L1 visas are statutorily intended to be used by the employees and executives of companies and business entities with an international presence. Generally, these entities have offices in countries abroad and in the United States. Some companies with no presence in the United States of America seek to set up a business presence in that jurisdiction while also maintaining a business presence in the home country. L1 visas were created for foreign employees to transfer to the company’s United States office after having been employed with the company’s foreign office for a minimum of at least one year prior to being approved for  L1 visa status. The office in the United States of America must be the direct owner of the US company (parent company relationship), subsidiary to the US company (child company relationship), or an affiliate of the US company (sister company relationship). The major factor in determining if two entities meet the L1 criteria has to do with a “commonality of shareholders.” This means that the two companies must be substantially intertwined from an ownership perspective.

There are two subcategories of the L1 visa. The L1A visa and the L1B visa.

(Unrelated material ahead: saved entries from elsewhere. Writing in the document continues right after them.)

## tetragonal BaCaZr$_{2}$O$_{6}$ (I$\bar{4}$2m, tetragonal), on the lattice of SrCaZr2O6
DFT (r2SCAN) results
mean nearest-neighbor separation: 2.183 angstrom
average Ba-site bond length (8 nearest neighbors): 2.796 angstrom

## Pb2TiZrO6 (P4/mmm)
SevenNet-l3i5 (machine-learned potential) results
mean atomic volume: 13.7 Å³ per atom

## PrN (Fm-3m), -0.5% biaxial strain in the (001) plane
SevenNet-0 (machine-learned potential) results
remark: without LO-TO splitting
top zone-centre optical mode: 181 cm-1

## orthorhombic ordered Sn$_{0.75}$Ge$_{0.25}$O$_{2}$ (Cmmm, orthorhombic), +2% uniaxial strain along [010]
r2SCAN+rVV10 results
calculated direct gap E$_{g}$,dir: 1.429 eV

## trigonal In$_{3}$AlB$_{2}$N$_{6}$ (P31m, trigonal)
DFT (PBEsol) results
calculated direct gap E$_{g}$,dir: 0.902 eV

## tetragonal Pb$_{2}$SiN$_{4}$ (I$\bar{4}$2d, tetragonal)
PET-MAD-S 1.6 (machine-learned potential) results
mean atomic volume: 14.1 Å³ per atom

## cubic Mo$_{2}$Co (Fm$\bar{3}$m, cubic), at 6 GPa
AM05 results
mean atomic volume: 14.7 Å³ per atom

## trigonal ordered Mg$_{0.5}$Zn$_{0.5}$O (P3m1, trigonal), P3m1 order with 38% unlike pairs
rigid-ion Morse (force field) results
mean atomic volume: 11.8 Å³ per atom

## zinc-blende CdTe (F-43m), +4.5% shear strain between [110] and [001]
PBE+D3(BJ) results
strain-induced change in total energy: 4.053 meV per atom
τ$_{shear}$: 0.843 GPa

## tetragonal MoAg (P4/mmm, tetragonal), +1.2% biaxial strain in the (001) plane
DFT (LDA) results
mean atomic volume: 15.6 Å³ per atom

## CdNiSe2 (R3m), -0.8% biaxial strain in the (0001) plane
PET-OMat-S (machine-learned potential) results
mean atomic volume: 23.6 Å³ per atom

## hexagonal YLuSc$_{2}$O$_{6}$ (P$\bar{6}$m2, hexagonal)
DFT (PBE) results
mean atomic volume: 13.5 Å³ per atom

L1A visas are reserved for for Managers and Executives.  The term “Manager” means one who oversees the day-to-day operations of the company or organization. Usually, Managers either supervise the endeavors of other subordinate managers or specialists, or else they oversee important tasks within the corporation. As a rule, a manager is one who has a great deal of authority with regard to routine operational issues.

Those employees who are considered “Executives” are tasked with providing leadership to the management of the company or of a significant division within the corporate hierarchy. Managers set company policy as well as long term goals and have a great deal of autonomy to make decisions regarding the direction of the company. They function with little or no scrutiny from supervisors.

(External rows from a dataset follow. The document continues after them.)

Calculations on SrCaGe in F-43m with r2SCAN meta-GGA yield a length of lattice vector a of 7.424 angstrom, a density ρ of 3.252 g/cm³, an average distance from each atom to its closest neighbor of 3.214 angstrom and a minimum interatomic distance of 3.214 angstrom. With r2SCAN meta-GGA, we obtain for a neutral Ag-site vacancy (V_{Ag}) in Ag2CaS4Sn in #121 (32-atom simulation cell, with respect to the elemental phases) a defect formation enthalpy ΔH_f of 1.37 eV. With HSE06 hybrid DFT, we obtain for the (100) surface of W7Mo5 in C2/m (6.7 Å film) a calculated band gap E_g of 0.00 eV. With DFT (PBEsol), we obtain for a neutral Sb-site vacancy (V_{Sb}) (site 2 of 6) in AsGa6InSb6 in #1 (periodic cell with 42 atoms) a mean outward relaxation of the nearest neighbours around the defect of -0.608 angstrom and a largest host-atom relaxation distance of 2.051 angstrom.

First-principles data

[DFT-PBEsol] (100)-oriented 180° domain boundary in polar orthorhombic ZrO2, space group Pca2_1, tetragonal pattern retained, half-cell shift of the polar layers, ε_a = -1.5% and ε_b = 0% normal to the polar axis (remark: not checked against measurements): domain wall formation energy (DWE) = 339.5 mJ/m², cross-wall polarization change (O staying in its cation tetrahedron) = 113.1 μC/cm2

Calculated properties

| Formula | System | Theory | Remark | Overall reaction energy per atom removed [eV] |
|---|---|---|---|---|
| (10-14)-oriented MnCl2 surface | reaction Mn* + 2 Cl* + Hacac(g) → Mn vacancy + MnCl(acac)(g) + HCl(g) at a top Mn atom (originally bonded to 5 Cl), 1.58 nm^2 surface supercell | r²SCAN+rVV10 | this method missed its lab check on which materials etch | 2.65 |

r2SCAN gives GdAl3 intermetallic in Pm-3m a cell volume per atom of 19 Å³/atom.
HSE06 predicts that Cu2MgSiTeSe3 in Pmn21 has a cell volume per atom of 24 Å³/atom.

L1B visas are granted to those with specialized knowledge of the company’s business or the inner workings of the company itself. The specialized knowledge denoted in this category is company specific, meaning that an L1B visa holder should be intimately aware of issues relevant to the overseas entity specifically.

A major concern of US immigration authorities is the, not unfounded, suspicion that some companies are changing their corporate structure in order to obtain visa benefits for their executives, managers, and specialists. This is of particular concern with regard to small companies. Readers should note that it is never advisable to make business decisions solely for the purpose of obtaining Immigration benefits as doing so could bring up issues of immigration fraud.

Note: The L1 visa is a dual intent visa, so even though the visa is for non-immigrants it is possible that the visa holder could eventually adjust status in the United States and obtain lawful permanent residence.